The exhibition is enormous, engaging and sometimes upsetting. By focusing not just on outlier artists, but on three key moments when the boundaries between the outliers and the vanguard of the established art world became porous, the show documents influence and borrowings and ultimately the collapse of most distinctions between the schooled and the unschooled, the ironic and the naive, the conceptual and the obsessive. It includes some 250 works and makes the most extensive use yet of the concourse-level visiting exhibition galleries that were a major feature of the recent East Building renovation.
The three key moments begin with an almost two-decade period after the First World War when Americans began looking to folk art and early American artists for the creation of a new American nationalist art practice. With Depression-era programs that supported independent and folk artists, and a focus on “modern primitives” at the Museum of Modern Art in 1938, “insider” artists had access to a range of naive, direct and evocative forms of expression flourishing in places far from New York, and without pretense to being “high” art.

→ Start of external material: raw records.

DFT results

compound; symmetry; method; remark; formation energy from the elements [eV atom⁻¹]
Cs4TiVF10; No. 12; PBEsol; -; -3.00
NaLa2TlSe4; No. 10; r2SCAN; -; -1.84
Zr6IrSb2; P-62m; PBEsol; -; -0.74
Lu6Te2S; C2/m; PBEsol; -; -0.83
Pt3SSe2Te3; No. 156; HSE06; doubtful: it includes the strain energy of another functional's geometry; -0.43
TaSn3S5Te3; No. 156; rev-vdW-DF2; -; -0.35
Ca4CoNi3Ga8; Cm; r2SCAN+rVV10; -; -0.48
BaAu2Ge; P63/mmc; SevenNet-l3i5 (machine-learned potential); -; -0.56
La4Hf2O; I4/mmm; PBEsol; -; -0.38
Ba5SrLa2In8; I4/mmm; r2SCAN+SOC; doubtful: it includes the strain energy of another functional's geometry; -0.56
Cr5Ni3; No. 65; r2SCAN; -; 0.29
GaSeO; No. 1; PBEsol; -; -1.05
Sr2SnCl8; No. 12; revTPSS; -; -1.79
Nb4Si4BiSb3; No. 107; r2SCAN; -; -0.39
Zn2Cd2SSe2Te; No. 38; PET-OMat-S (machine-learned potential); -; -0.59
NCl; No. 216; r2SCAN+rVV10; -; 2.73
BaSrSe2O8; No. 164; SevenNet-0 (machine-learned potential); -; -1.70
Au2InSn; R3m; RPA@r2SCAN; doubtful: it includes the strain energy of another functional's geometry; -0.08
W2RuNi2Si4; No. 156; PBEsol; -; -0.13
BaCrF6; No. 225; r2SCAN; -; -3.29
Al4SnSb2Se; No. 121; SCAN; doubtful: it includes the strain energy of another functional's geometry; -0.24
PbB2HfO6; No. 148; RPA@r2SCAN; -; -2.73
Pt6GeSi2; No. 65; PET-OMAD-S (machine-learned potential); -; -0.63
In2AlGa5P6Sb2; Pm; r2SCAN; -; -0.35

Within PBE+D3(BJ), a two-dimensional crystal of As2Se3 (space group #12) (number of layers: 2) is found to have an electron affinity χ of 4.41 eV.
Computed values

1. ScZrNi2Sn2 (space group P-4m2), (001) surface: PET-MAD E_ads(CH₄, molecular) (MLIP energies and geometries) -0.46 eV
2. LaIrIn (space group Pnma), (210) surface: PET-MAD E_ads(CH₄, molecular) (MLIP energies and geometries) -0.29 eV, E_ads(dissociated CH₄, adjacent fragments, MLIP//MLIP) -0.32 eV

Computed values

Li2Nb2Se3Te (space group P3m1); DFT-PBEsol; calculated min. direct gap 0.996 eV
Calculated properties

Formula, System, Method, Remark, Result
gas-phase dissociative ionization e⁻ + GeHEt → GeH⁺ + C2H5 + 2 e⁻, -, r²SCAN-D4//ωB97X-D3(BJ), not checked against measurements, thermochemical onset at 0 K 10.32 eV
clean α-Al2O3(0001) slab, "surface Al atom (bonded to 3 O, and to N of the adsorbate; 0.4 Å above the adsorbate-free surface's top heavy atom) beside intact adsorbed SiMe3(NHSiMe3), coverage 0.73 × 10¹⁴ cm⁻²", HSE06 ΔSCF on r²SCAN+rVV10 geometries, "its lab check passed, but had no case like this; its calibration, in a metal, may not carry over", "Al 2p3/2 BE (vs. E_vac of the adsorbate-free surface, one-point calibration to experiment) 78.32 eV"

The second chapter, roughly coinciding with the civil rights movements of the 1960s and ’70s, is devoted to outsider artists who directly challenged the centrality and gate-keeping function of the institutional art world. Artists of color, gay and lesbian artists and artists working in rural and isolated parts of the country emerged to speak on their own terms. The work of outsiders wasn’t just a cornucopia of inspiration for mainstream painters and sculptors; it asserted the presence of new voices and new subjects and new techniques that had been traditionally excluded from the art world.
Finally, with a chapter beginning around 1998 and continuing into this decade, the lines seem to dissolve entirely. Eliminating hierarchies and the last vestiges of condescension from the relationship, the art world began to think of itself as flat, broad, and open, as if everyone was an outlier. In part, this was spurred by the internationalization of the art world, and an influx of artists from countries and cultures that were never part of the Western tradition.
But ultimately, it was the market that did most of the leveling. And so the world of outlier artists now has celebrities and art stars and a core canon of iconic works waiting for eager viewers to Instagram. Expect crowds near the scroll-like narrative paintings of Darger, the enigmatically spare works on paper of Bill Traylor, the squat, rough-hewed limestone carvings of William Edmondson and the intricately detailed maps of the psyche made by Ramírez. The easy headline summary of the exhibition for those who don’t want to dig any deeper is that these works have now, finally, been accepted into the inner sanctum of the elite art world.
But this show raises deeper questions, and some of them are unsettling. The exhibition charts the traffic in ideas between established artists, such as Marsden Hartley, Charles Sheeler and Cindy Sherman, and outsider figures.